In 1915 I wrote in my editor's suggestion book: "Greatest woman's story in the world—Marie Curie, discoverer of radium."
For the next four years scarcely any writer of prominence went abroad without a commission from me to bring back the story of Madame Curie. Always they returned with the report: "She was not to be found," or "She was at the front somewhere," or "She won't see journalists." My own letters to Madame Curie brought no reply. I did not know then that great bags of mail from all parts of the world lay piled up in her laboratory where there was no secretary, while Madame Curie with her X-ray apparatus was at the front, relieving suffering and saving lives.
In May, 1919, another mission took me to Paris and I resolved to see Madame Curie myself. My friend, Stéphane Lauzanne, Editor-in-Chief of Le Matin, said: "Give it up. Become interested in something else; she will see no one. She does nothing but work."
I began to ask questions.
"She is very simple and exceedingly retiring," said Lauzanne. "Few things in life are more distasteful to her than publicity. Her mind is as exact and logical as science itself. She cannot accept or understand exaggerations and inaccurate quotations. She cannot understand why scientists, rather than science, should be discussed in the press. There are but two things for her—her little family and her work.

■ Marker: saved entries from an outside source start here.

Relaxed structures from a DFT study of an O vacancy near the interface of Si2N2O on Si(001)

They can include metastable forms and reference structures, such as a clean host or a free molecule. Learned potentials proposed many of the starting structures, and made any amorphous part.

A periodic cell (H16N100O49Si322, charge +2), relaxed in HSE06:
487
Lattice="11.5491 11.5491 0 -11.5491 11.5491 0 -0.0578 0.2343 28.0609" pbc="T T T"
N -0.123 0.173 0.149
O -4.21 7.489 0.094
O 7.303 7.494 0.076
N -0.223 11.776 0.155
N -8.07 14.754 0.394
N 3.509 14.831 0.391
Si -4.999 11.481 0.692
Si 6.63 11.505 0.699
Si -2.037 15.453 0.737
Si -2.067 4.045 0.795
Si -5.67 7.624 0.869
Si 5.837 7.62 0.859
Si 1.32 7.656 0.869
Si 1.392 11.843 0.866
Si -6.463 15.193 0.93
Si 5.103 15.224 0.939
Si 1.36 19.257 0.933
Si -1.102 7.8 1.02
Si 9.824 11.648 0.993
Si -10.104 11.694 1.03
Si -1.841 11.653 0.978
Si -1.066 19.356 1.023
Si 2.085 3.951 1.183
Si 2.078 15.514 1.159
Si 1.903 9.742 1.975
Si -5.583 9.633 2.109
Si 5.979 9.642 2.085
Si -5.717 13.339 2.134
Si 5.865 13.359 2.127
Si -1.93 17.412 2.093
Si -1.948 2.088 2.228
Si 5.569 5.685 2.179
Si -1.955 5.926 2.19
Si -9.658 9.676 2.167
Si 5.587 17.249 2.193
Si -1.789 9.685 2.257
Si -2.006 13.604 2.26
Si -1.749 21.23 2.285
Si 1.909 5.932 2.374
Si 1.69 13.576 2.415
Si 1.918 17.476 2.38
Si 1.688 2.009 2.453
Si 3.898 9.745 3.348
Si -7.624 9.731 3.424
Si -3.916 17.354 3.445
Si -3.937 5.827 3.503
Si 3.831 13.445 3.484
Si -7.719 13.453 3.512
Si -0.07 5.763 3.637
Si -3.759 9.613 3.579
Si 7.8 9.615 3.565
Si 0.115 9.722 3.593
Si -3.904 13.536 3.605
Si 7.688 13.551 3.582
Si -0.08 17.306 3.612
Si 3.823 5.915 3.692
Si -0.171 13.566 3.746
Si 3.828 17.463 3.697
Si 0.085 21.247 3.703
Si -0.17 2.029 3.776
Si -3.862 3.932 4.915
Si -3.873 7.717 4.946
Si -0.003 7.763 4.927
Si -7.673 7.87 4.942
Si 3.87 7.893 4.902
Si -7.712 11.581 4.91
Si -3.844 11.575 4.917
Si 3.835 11.573 4.875
Si 7.718 11.584 4.9
Si -7.708 15.423 4.881
Si 3.844 15.413 4.867
Si -3.872 15.485 4.904
Si -3.861 19.248 4.909
Si -0.021 11.597 5.003
Si 11.515 11.611 5.046
Si -0.023 19.268 4.968
Si -0.058 3.934 5.078
Si -0.065 15.473 5.051
Si 5.768 11.604 6.24
Si 1.943 3.89 6.288
Si -1.936 7.746 6.305
Si -5.779 7.797 6.33
Si 1.936 7.786 6.274
Si 5.772 7.8 6.29
Si -9.616 11.615 6.316
Si -5.781 11.605 6.268
Si -1.957 11.58 6.329
Si 1.936 11.612 6.29
Si 1.938 15.433 6.269
Si -5.797 15.484 6.256
Si -1.999 15.475 6.339
Si 5.751 15.472 6.253
Si -1.957 19.276 6.32
Si 1.931 19.317 6.294
Si -1.996 3.931 6.355
Si 9.578 11.584 6.35
Si 1.949 5.829 7.617
Si 5.741 5.842 7.636
Si 1.928 13.537 7.647
Si 5.764 13.546 7.607
Si -5.782 13.557 7.614
Si 1.948 17.358 7.622
Si 5.745 17.376 7.646
Si -1.952 5.839 7.698
Si -5.787 9.723 7.68
Si -1.966 9.671 7.69
Si 1.908 9.697 7.657
Si 5.771 9.722 7.655
Si 9.576 9.663 7.693
Si -9.619 13.542 7.665
Si -1.96 13.531 7.661
Si 9.584 13.537 7.676
Si -1.963 17.37 7.703
Si 1.902 21.238 7.667
Si -0.015 1.998 9.001
Si -3.89 5.829 9.032
Si 0.02 5.802 8.985
Si 3.831 5.822 9.016
Si -7.719 9.715 9.03
Si -0.012 9.691 9.019
Si 3.839 9.719 9.014
Si -0.013 13.546 8.991
Si -7.695 13.572 8.999
Si -3.884 13.55 9.01
Si 3.851 13.568 8.99
Si 7.658 13.551 9.014
Si 0.015 17.34 8.985
Si -3.9 17.375 9.033
Si 3.831 17.358 9.02
Si -0.019 21.233 9.025
Si -3.885 9.719 9.057
Si 7.658 9.716 9.055
Si 0.011 7.725 10.322
Si 3.832 7.761 10.329
Si 0.009 19.264 10.322
Si 3.829 19.299 10.333
Si -0.001 3.899 10.398
Si -3.9 7.762 10.358
Si 7.648 7.761 10.357
Si -11.565 11.639 10.364
Si -0.013 11.643 10.359
Si -7.711 11.677 10.369
Si -3.886 11.667 10.405
Si 3.841 11.676 10.363
Si 7.663 11.665 10.405
Si -3.885 15.445 10.413
Si -0.002 15.441 10.398
Si 3.821 15.447 10.417
Si 7.666 15.447 10.414
Si -7.728 15.457 10.416
Si -1.931 7.734 11.632
Si -1.933 19.272 11.632
Si -5.824 7.725 11.703
Si 5.725 7.734 11.703
Si 1.923 7.767 11.69
Si -9.636 11.714 11.72
Si -1.932 11.66 11.72
Si 1.916 11.719 11.716
Si 9.615 11.655 11.723
Si 1.92 19.304 11.692
Si -1.933 3.895 11.761
Si 1.897 3.903 11.812
Si -5.818 11.679 11.768
Si 5.732 11.685 11.767
Si -5.813 15.431 11.787
Si -1.934 15.44 11.76
Si 1.897 15.445 11.813
Si 5.737 15.432 11.788
Si -9.641 9.741 12.946
Si -1.924 9.664 12.939
Si 1.906 9.753 12.948
Si -1.922 21.201 12.937
Si -5.851 9.678 12.976
Si 5.701 9.688 12.979
Si -1.974 5.866 13.052
Si 1.921 5.879 13.107
Si -5.798 17.372 13.1
Si -1.97 17.406 13.056
Si 1.923 17.418 13.113
Si 5.747 17.367 13.109
Si -1.891 1.983 13.172
Si -1.89 13.532 13.174
Si -5.826 13.561 13.248
Si 5.722 13.565 13.25
Si -9.659 13.548 13.255
Si 1.89 13.546 13.26
Si 7.672 9.549 14.195
Si -3.882 9.552 14.193
Si -7.771 9.691 14.324
Si 3.778 9.721 14.325
Si -0.003 9.852 14.269
Si 0 21.375 14.266
Si -0.058 6.013 14.379
Si -0.053 17.541 14.388
Si -3.874 5.784 14.459
Si 3.857 5.815 14.488
Si -3.816 13.491 14.518
Si 7.733 13.498 14.517
Si -3.874 17.325 14.456
Si 3.853 17.351 14.503
Si -0.031 2.046 14.681
Si -7.757 13.535 14.694
Si 3.792 13.541 14.702
Si -0.032 13.597 14.688
Si -3.891 11.372 15.586
Si 7.66 11.377 15.579
Si -3.958 7.761 15.714
Si 3.783 7.826 15.69
Si -0.03 8.028 15.652
Si -3.948 19.3 15.713
Si 3.775 19.352 15.713
Si -0.015 19.551 15.659
Si -0.006 4.205 15.829
Si -3.735 3.899 15.895
Si -7.743 11.434 15.888
Si -0.112 11.51 15.946
Si 3.8 11.454 15.909
Si -3.733 15.44 15.893
Si 0.001 15.743 15.853
Si -0.109 23.042 15.926
Si 3.824 4.013 16.054
Si 3.807 15.555 16.08
Si -2.011 8.254 16.887
Si -5.701 10.685 16.889
Si 5.851 10.687 16.881
Si -1.994 19.775 16.887
Si 1.862 7.914 17.041
Si -5.899 8.176 17.05
Si 5.654 8.173 17.036
Si 9.366 11.128 17.145
Si 1.856 19.409 17.079
Si -9.71 11.076 17.219
Si -2.19 11.137 17.164
Si -5.649 15.202 17.221
Si 5.894 15.216 17.224
Si -1.82 4.442 17.303
Si 1.816 4.668 17.263
Si 1.83 11.128 17.264
Si -1.823 15.979 17.311
Si 1.8 16.19 17.329
N 1.705 6.341 17.957
N 1.913 9.474 17.988
N -2.46 9.608 18.046
N 9.092 9.598 18.023
O 9.275 12.541 18.025
O -2.285 12.558 18.022
N 1.685 17.853 18.034
N 1.917 20.988 17.98
H -1.512 3.383 18.289
N -5.477 13.733 18.267
N 6.079 13.734 18.269
H -1.514 14.919 18.292
O 1.528 3.499 18.408
Si -1.796 6.615 18.428
O 5.32 7.244 18.397
O -6.226 7.26 18.418
Si -1.785 18.145 18.447
O 1.502 15.05 18.495
N -9.604 12.179 18.563
N 1.929 12.204 18.64
N -5.242 16.219 18.623
N 6.294 16.233 18.632
Si -5.4 12.035 18.725
Si 6.149 12.035 18.719
N -3.294 7.178 19.087
N -3.289 18.722 19.084
Si 1.731 2.185 19.313
Si 5.501 5.961 19.389
Si 8.281 8.869 19.428
Si 1.723 13.762 19.438
Si 5.496 17.531 19.42
Si -3.259 8.873 19.47
Si -2.72 13.005 19.504
Si 8.817 12.979 19.497
Si -4.931 14.792 19.518
Si 6.618 14.805 19.508
Si 1.121 6.626 19.577
N -0.521 7.109 19.577
N -6.701 11.208 19.601
N 4.847 11.216 19.591
N -0.535 18.614 19.637
Si 1.675 9.495 19.695
Si -8.24 11.886 19.692
Si 3.313 11.905 19.729
Si 1.107 18.114 19.678
Si 1.665 21.018 19.681
H -3.642 6.694 19.907
O 6.793 9.388 19.904
N -4.076 12.033 19.897
N 7.476 12.004 19.91
N -8.202 13.592 19.93
H -3.652 18.24 19.898
N 4.114 5.118 19.982
O -4.74 9.408 19.95
N 3.364 13.606 19.996
N 8.215 14.537 19.978
N -3.329 14.562 19.985
N 4.101 16.695 20.007
O 0.089 21.233 20.023
O 0.106 9.699 20.07
N 2.113 7.932 20.312
N 2.091 19.473 20.35
O -1.444 12.725 20.461
O 10.051 12.654 20.501
N 1.346 5.352 20.627
N -9.038 10.653 20.626
Si -7.465 14.951 20.632
Si -0.701 8.427 20.691
Si 5.488 10.013 20.72
N 2.565 10.636 20.665
Si 4.106 14.982 20.67
Si -0.697 19.977 20.689
N 0.734 2.491 20.777
O -5.295 6.491 20.829
Si -6.047 10.033 20.763
N 1.325 16.876 20.79
O -5.29 18.02 20.798
N -2.317 8.816 20.929
N 0.794 14.051 20.947
O -5.88 14.647 20.854
O 5.697 14.676 20.856
N -2.314 20.41 20.892
Si 2.973 5.473 21.18
Si 2.984 17.041 21.245
N -6.84 8.614 21.449
N 4.709 8.596 21.438
Si -0.723 2.073 21.538
Si 1.256 3.93 21.535
Si -4.09 11.904 21.614
Si 7.455 11.888 21.625
Si -0.717 13.623 21.599
Si -3.132 14.813 21.694
Si 8.403 14.804 21.678
O -1.535 3.49 21.75
N 2.957 3.864 21.806
Si 3.053 8.124 21.789
O -1.523 15.046 21.802
Si 1.33 15.462 21.791
Si 3.058 19.7 21.814
N 3.045 15.448 21.883
N 5.986 11.125 21.99
N -5.58 11.188 22.01
H -3.877 4.425 22.144
Si 5.893 7.444 22.058
Si -5.659 7.471 22.101
H -3.876 15.986 22.134
O -0.049 8.14 22.159
O -0.067 19.776 22.184
Si 2.422 10.744 22.344
Si -9.157 10.811 22.3
Si 8.659 9.271 22.415
N -2.871 10.987 22.356
N 3.063 6.556 22.473
Si -2.872 9.304 22.468
N 8.613 10.96 22.497
N -3.532 13.328 22.51
N 8.028 13.311 22.522
N 3.037 18.149 22.522
N -4.405 8.517 22.722
N 7.129 8.511 22.681
O -8.005 11.776 22.817
O 1.088 11.44 22.86
O -10.488 11.501 22.863
N 2.511 9.191 23.003
N -9.003 9.281 22.991
O 3.613 11.582 22.98
N 0.67 4.305 23.132
N -0.814 1.48 23.188
N -0.802 12.969 23.217
H 6.59 9.134 23.28
Si 5.155 11.844 23.276
Si -6.463 11.91 23.264
H 6.014 14.084 23.315
N 5.41 6.383 23.425
Si -2.425 12.276 23.415
Si 9.177 12.313 23.418
N 5.159 13.555 23.381
H -5.692 14.204 23.435
N -6.192 6.411 23.465
N -6.504 13.612 23.519
N 0.804 15.803 23.452
H -4.821 8.926 23.557
Si -0.472 8.026 23.711
Si -0.439 19.597 23.742
O -3.646 6.126 23.83
O -3.584 17.648 23.849
Si 3.824 5.984 23.926
N -1.048 6.462 23.923
N -1.811 9.11 23.905
Si 0.813 12.65 23.897
N -1.004 18.036 23.949
N -1.861 20.621 23.889
Si 0.709 1.091 23.952
N 2.212 13.678 23.971
Si 3.759 17.53 23.989
N 2.004 2.257 24.178
Si -0.37 4.982 24.235
Si 1.832 3.945 24.316
Si 3.883 14.145 24.314
N 3.474 4.329 24.384
N 3.512 15.864 24.443
Si -0.23 16.634 24.447
Si -7.805 14.143 24.47
Si -5.049 6.012 24.613
Si -5.001 17.558 24.594
Si 2.077 9.233 24.658
Si 1.907 15.232 24.676
Si 2.183 20.919 24.656
Si -2.396 6 24.792
N 0.858 7.98 24.819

"After the death of Pierre Curie, the faculty and officials of the University of Paris decided to depart from all precedent and appoint a woman to a full professorship at the Sorbonne. Madame Curie accepted the appointment and the date was set for her installation.
"It was the history-making afternoon of October 5th, 1906. The members of the class which had formerly been instructed by Professor Pierre Curie were seated in one group.

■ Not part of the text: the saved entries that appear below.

B 1.576 14.16 15.53
B 1.576 21.275 15.467
B 1.576 4.615 7.812
Hf 1.576 21.302 8.095
B 0 4.511 8.332
B 0 19.606 8.553
Hf 1.576 2.587 8.878
B 0 0.71 9.314
B 1.576 19.26 9.276
Hf 1.576 5.917 9.682
Hf 0 17.397 9.826
B 0 4.086 10.135
B 1.576 0.492 10.175
B 1.576 15.595 10.316
Hf 0 20.725 10.687
Sn 0 8.124 10.89
B 1.576 3.865 11.011
B 0 15.241 11.025
B 1.576 18.825 11.092
Hf 0 19.336 15.944
B 1.576 2.553 16.304
B 0 13.919 16.422
B 1.576 17.457 16.444
Sn 0 6.69 16.552
Hf 0 0.677 16.723
Hf 1.576 12.056 16.832
B 0 17.146 17.201
B 1.576 20.85 17.291
Sn 0 9.484 17.353
Hf 0 3.921 17.599
Hf 1.576 15.377 17.697
B 0 20.705 17.801
B 0 13.472 18.214
B 1.576 13.094 18.944
Sn 1.576 5.914 19.284
Hf 0 11.486 19.564
Sn 1.576 8.867 20.105

A (10-11) slab (32 B, 20 Hf and 8 Sn atoms), relaxed in PBEsol with the first 22 atoms held:
60
Lattice="3.1519 0 0 1.576 21.5703 0 0 0 26.7172" pbc="T T F"
Hf 1.576 20.879 11.36
B 3.152 15.648 11.61
Hf 3.152 2.718 11.795
B 3.152 19.059 12.045
Hf 3.152 6.081 12.224
B 1.576 0.899 12.48
B 1.576 15.523 12.511
B 1.576 4.31 12.915
B 1.576 18.943 12.948
Hf 3.152 13.762 13.204
B 3.152 0.785 13.383
Sn 1.576 8.355 13.431
Hf 3.152 17.125 13.633
B 3.152 4.205 13.819
Sn 1.576 11.258 13.802
Hf 3.152 20.534 14.068
B 1.576 15.303 14.318
Hf 1.576 2.373 14.503
B 1.576 18.714 14.753
Hf 1.576 5.735 14.932
B 3.152 0.554 15.188
B 3.152 15.178 15.219
B 1.576 4.892 7.821
B 3.152 4.847 8.354
Hf 3.152 21.162 8.742
Hf 1.576 3.013 9.129
B 1.576 15.921 9.237
B 1.576 19.524 9.395
Hf 1.576 6.399 9.524
B 3.152 1.205 9.787
B 3.152 15.844 9.756
B 3.152 4.644 10.199
B 3.152 19.31 10.191
Sn 3.152 8.728 10.426
Hf 1.576 14.057 10.545
B 1.576 1.094 10.669
Sn 3.152 11.588 10.839
Hf 1.576 17.52 10.903
B 1.576 4.533 11.095
B 3.152 3.988 15.63
B 3.152 18.58 15.643
Hf 1.576 13.416 15.915
B 1.576 0.43 16.093
Sn 3.152 8.019 16.25
Hf 1.576 16.747 16.292
B 1.576 3.882 16.512
Sn 3.152 10.907 16.653
Hf 1.576 20.135 16.804
B 3.152 14.964 17.025
Hf 3.152 2.07 17.156
B 3.152 18.321 17.496
Hf 3.152 5.404 17.632
B 1.576 0.234 17.949
B 1.576 14.843 17.9
B 1.576 18.106 18.278
B 3.152 0.166 18.471
Hf 3.152 13.127 18.656
Hf 3.152 16.451 18.947
Sn 1.576 7.589 19.067
Sn 1.576 10.634 19.475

"There was present a large crowd—celebrities, statesmen, academicians, all the faculty. Suddenly through a small side door entered a woman all in black, with pale hands and high arched forehead. The magnificent forehead won notice first. It was not merely a woman who stood before us, but a brain—a living thought. Her appearance was enthusiastically applauded for five minutes. When the applause died down, Madame Curie bent forward with slightly trembling lips. We wondered what she was about to say. It was important. It was history, whatever she said.

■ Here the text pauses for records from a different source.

Relaxed point defects in TiVMnFe (F-43m)

Each is one defect in a periodic cell, named by the atoms that it adds and removes. Nearby atoms may have rearranged, and its site needn't be the most stable one. Unless it was free, the lattice is the bulk crystal's, which may come from another functional.

One Ti vacancy (Fe16Mn16Ti15V16, net moment 22.1 μB), relaxed in r2SCAN:
63
Lattice="-5.973 5.973 -5.973 5.973 5.973 -5.973 5.973 -5.973 -5.973" pbc="T T T"
Mn 4.51 4.509 -16.422
V 5.963 5.962 -14.965
V 2.983 2.983 -14.902
Mn 4.465 1.493 -13.42
Fe 7.47 1.494 -13.434
Mn 1.493 4.464 -13.42
Fe 4.459 4.459 -13.417
Fe 1.495 7.469 -13.434
V 9.008 0.015 -11.931
V 5.947 2.985 -11.935
V 2.985 5.947 -11.935
Ti 5.971 5.971 -11.945
V 0.015 9.008 -11.931
Ti 2.883 2.883 -11.829
Mn 0.202 0.202 -11.744
Mn 4.465 -1.474 -10.453
Fe 7.47 -1.488 -10.452
Mn 7.461 1.496 -10.45
Mn -1.474 4.464 -10.453
Fe -1.487 7.469 -10.452
Mn 1.496 7.461 -10.45
Fe 4.525 1.501 -10.445
Fe 10.375 1.51 -10.436
Fe 1.502 4.525 -10.445
Mn 4.474 4.474 -10.443
Fe 1.511 10.375 -10.436
Ti 2.883 0.117 -9.063
Ti 0.117 2.883 -9.063
V 2.983 -2.956 -8.963
V 5.947 0.011 -8.961
V -2.956 2.983 -8.963
V 0.011 5.947 -8.961
Ti 8.943 -0.005 -8.943
V 3.014 3.013 -8.933
Ti 5.989 2.998 -8.948
Ti 2.999 5.989 -8.948
Ti -0.004 8.942 -8.943
Mn 1.493 -1.474 -7.482
Fe 4.459 -1.471 -7.487
Mn -1.474 1.493 -7.482
Mn 4.474 1.503 -7.472
Fe -1.47 4.459 -7.487
Mn 1.503 4.474 -7.472
Mn 4.51 -4.476 -7.437
Fe 1.502 1.501 -7.421
Mn -4.476 4.509 -7.437
Fe 4.521 4.521 -7.425
Ti 2.97 -2.97 -5.978
V 5.963 -3.019 -5.984
V 2.985 0.011 -5.999
Ti 5.971 0.001 -5.975
Ti -2.97 2.969 -5.978
V 0.011 2.985 -5.999
Ti 2.999 2.998 -5.957
V -3.019 5.962 -5.984
Ti 0.002 5.971 -5.975
Fe 1.495 -1.488 -4.477
Fe -1.487 1.494 -4.477
Mn 1.496 1.496 -4.485
Ti 3.003 -0.005 -3.004
Ti -0.004 3.003 -3.004
V 0.015 0.015 -2.938
Fe 1.511 1.51 -1.571

One V vacancy (Fe16Mn16Ti16V15, net moment 22.5 μB), relaxed in r2SCAN:
63
Lattice="-5.973 5.973 -5.973 5.973 5.973 -5.973 5.973 -5.973 -5.973" pbc="T T T"
Ti 5.976 2.996 -14.929
Fe 4.473 4.481 -13.442
Fe 1.528 7.47 -13.443
V 2.957 5.988 -11.961
Ti 5.96 5.981 -11.954
V 2.981 0.004 -11.933
Ti 2.978 2.995 -11.908
V 5.969 2.992 -11.933
Ti 8.95 2.983 -11.943
V 0.017 8.978 -11.929
Mn 1.49 1.464 -10.457
Fe 4.497 1.476 -10.534
Fe 1.464 4.509 -10.483
Mn 4.509 4.483 -10.457
Mn 1.482 7.465 -10.464
Fe 4.473 7.469 -10.455
Fe 1.515 -1.464 -10.431
Mn 4.471 -1.471 -10.438
Mn 7.444 1.502 -10.438
Fe 7.437 4.458 -10.431
Fe -1.497 7.47 -10.418
V 2.99 -2.957 -8.956
V 0.013 0.004 -8.965
V 5.99 -0.017 -8.979
Ti 8.963 -0.004 -8.969
Ti 0.038 2.995 -8.968
V 8.93 2.983 -8.956
Ti 2.978 5.935 -8.968
V -0.015 5.988 -8.989
V 5.969 5.96 -8.965
Ti 3.096 0.17 -8.85
Ti 5.803 2.877 -8.85
Mn 3.011 2.962 -8.935
Fe 7.464 -4.473 -7.469
Mn 1.508 -1.471 -7.476
Fe 4.476 -1.528 -7.47
Mn 7.455 -1.482 -7.465
Mn -1.504 1.505 -7.478
Fe -1.496 4.481 -7.473
Mn 7.444 4.465 -7.476
Mn -1.505 7.478 -7.477
Fe 1.491 7.469 -7.473
Fe 1.412 1.476 -7.45
Mn 1.49 4.483 -7.438
Fe 4.497 4.561 -7.45
Ti 5.862 0.111 -6.084
Ti 3.096 2.877 -6.144
Ti 5.965 -5.96 -5.981
V 5.958 -2.958 -5.988
V 2.968 -0.017 -5.956
Ti -2.983 2.996 -5.97
V 0.013 2.992 -5.977
Ti -0.008 5.981 -5.986
V 2.981 5.96 -5.977
Fe 4.477 -4.473 -4.482
Mn 4.481 -1.482 -4.491
Mn 1.508 1.502 -4.502
Fe 1.515 4.458 -4.51
Mn 4.471 4.465 -4.502
Ti 2.977 -0.004 -2.983
Ti 0.003 2.983 -2.996
V 2.99 2.983 -3.016
Mn -1.505 1.504 -1.505

One Mn vacancy (Fe16Mn15Ti16V16, net moment 15.9 μB), relaxed in r2SCAN:
63
Lattice="-5.973 5.973 -5.973 5.973 5.973 -5.973 5.973 -5.973 -5.973" pbc="T T T"
Mn 4.496 4.496 -16.425
V 2.98 2.98 -14.906
V 5.942 5.942 -14.901
Mn 4.464 1.493 -13.423
Mn 1.493 4.464 -13.423
Fe 4.454 4.454 -13.414
Ti 8.944 2.992 -11.952
Ti 2.992 8.944 -11.952
V 8.986 0.007 -11.939
V 5.946 2.98 -11.939
V 2.98 5.946 -11.939
Ti 5.967 5.967 -11.93
V 0.007 8.986 -11.939
Ti 0.117 0.117 -11.829
Ti 2.87 2.87 -11.829
Mn 4.464 -1.477 -10.453
Fe 4.527 1.493 -10.453
Mn 7.466 1.493 -10.453
Fe 10.406 1.493 -10.453
Mn -1.477 4.464 -10.453
Fe 1.493 4.527 -10.453
Mn 4.464 4.464 -10.452
Mn 1.493 7.466 -10.453
Fe 1.493 10.406 -10.453
Ti 2.87 0.117 -9.076
Ti 0.117 2.87 -9.076
V 2.98 -2.96 -8.966
V 5.946 0.007 -8.966
Ti 8.944 -0.006 -8.954
V -2.96 2.98 -8.966
Ti 5.989 2.992 -8.954
V 0.007 5.946 -8.966
Ti 2.992 5.989 -8.954
Ti -0.006 8.944 -8.954
V 3.018 3.018 -8.928
Mn 4.496 -4.479 -7.45
Mn 1.493 -1.477 -7.483
Fe 4.454 -1.467 -7.492
Mn -1.477 1.493 -7.483
Mn 4.464 1.494 -7.483
Fe 7.466 1.493 -7.466
Mn -4.479 4.496 -7.45
Fe -1.467 4.454 -7.492
Mn 1.494 4.464 -7.483
Fe 1.493 7.466 -7.466
Fe 1.493 1.493 -7.42
Fe 4.506 4.506 -7.44
V 5.942 -2.955 -6.005
V 2.98 0.007 -6
Ti 5.967 0.016 -5.979
V 0.007 2.98 -6
Ti 2.992 2.992 -5.957
V -2.955 5.942 -6.005
Ti 0.016 5.967 -5.979
Fe 1.493 -1.493 -4.48
Fe -1.493 1.493 -4.48
Mn 1.493 1.493 -4.48
Fe 4.48 1.493 -4.48
Fe 1.493 4.48 -4.48
V 0.007 0.007 -2.96
Ti 2.992 -0.006 -3.002
Ti -0.006 2.992 -3.002
Fe 1.493 1.493 -1.54

One Fe vacancy (Fe15Mn16Ti16V16, net moment 16.4 μB), relaxed in r2SCAN:
63
Lattice="-5.973 5.973 -5.973 5.973 5.973 -5.973 5.973 -5.973 -5.973" pbc="T T T"
Mn 4.48 4.48 -16.372
V 5.962 5.962 -14.961
Ti 5.983 2.977 -14.917
Ti 2.977 5.983 -14.917
Fe 4.48 4.48 -13.439
Ti 2.977 2.977 -11.962
Ti 5.957 0.01 -11.936
V 8.924 0.035 -11.911
V 5.962 2.998 -11.918
Ti 0.01 5.957 -11.936
V 2.998 5.962 -11.918
V 0.035 8.924 -11.911
Mn 1.459 1.459 -10.487
Fe 10.443 1.484 -10.462
Mn 4.48 4.48 -10.507
Fe 1.484 10.443 -10.462
Fe 4.47 1.503 -10.443
Mn 7.432 1.527 -10.419
Fe 1.503 4.47 -10.443
Mn 1.527 7.432 -10.419
Ti 5.983 -2.971 -8.969
Ti 2.977 -0.016 -8.969
Ti -0.016 2.977 -8.969
V 2.951 2.951 -8.995
Ti -2.971 5.983 -8.969
V 5.962 0.028 -8.948
V 8.931 2.998 -8.948
V 0.028 5.962 -8.948
V 2.998 8.931 -8.948
Ti 5.848 3.112 -8.834
Ti 3.112 5.848 -8.834
Mn 4.48 -4.426 -7.466
Mn 1.493 -1.493 -7.466
Fe 4.48 -1.493 -7.466
Mn 7.466 -1.493 -7.466
Mn 4.48 1.44 -7.466
Mn -1.493 1.493 -7.466
Fe 1.503 1.503 -7.477
Fe 7.457 1.503 -7.456
Mn -4.426 4.48 -7.466
Fe -1.493 4.48 -7.466
Mn 1.44 4.48 -7.466
Mn -1.493 7.466 -7.466
Fe 1.503 7.457 -7.456
Ti 3.112 3.112 -6.099
Ti 5.848 5.848 -6.099
Ti 2.977 -2.971 -5.963
V 5.962 -3.015 -5.984
Ti 0.01 0.01 -5.989
V 2.998 0.028 -5.984
Ti -2.971 2.977 -5.963
V 0.028 2.998 -5.984
V -3.015 5.962 -5.984
Fe 1.484 -1.483 -4.47
Mn 4.48 -1.493 -4.48
Fe -1.483 1.484 -4.47
Mn 1.527 1.527 -4.514
Fe 4.49 1.503 -4.489
Mn -1.493 4.48 -4.48
Fe 1.503 4.49 -4.489
V 0.035 0.035 -3.022
V 2.998 2.998 -3.015
Fe 1.484 1.484 -1.503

"In the foreground sat a stenographer, ready to record her words. Would she speak of her husband? Would she thank the Minister and the public? No, she began quite simply as follows:
"'When we consider the progress made by the theories of radio-activity since the beginning of the Nineteenth Century—' The important thing to this great woman is work. Time should not be wasted in idle words. And so, dispensing with all superficial formality, with no betrayal of the tremendous emotion which all but overcame her—except by the extreme pallor of her face and the trembling of her lips—she continued her lecture in clear, well-modulated tones.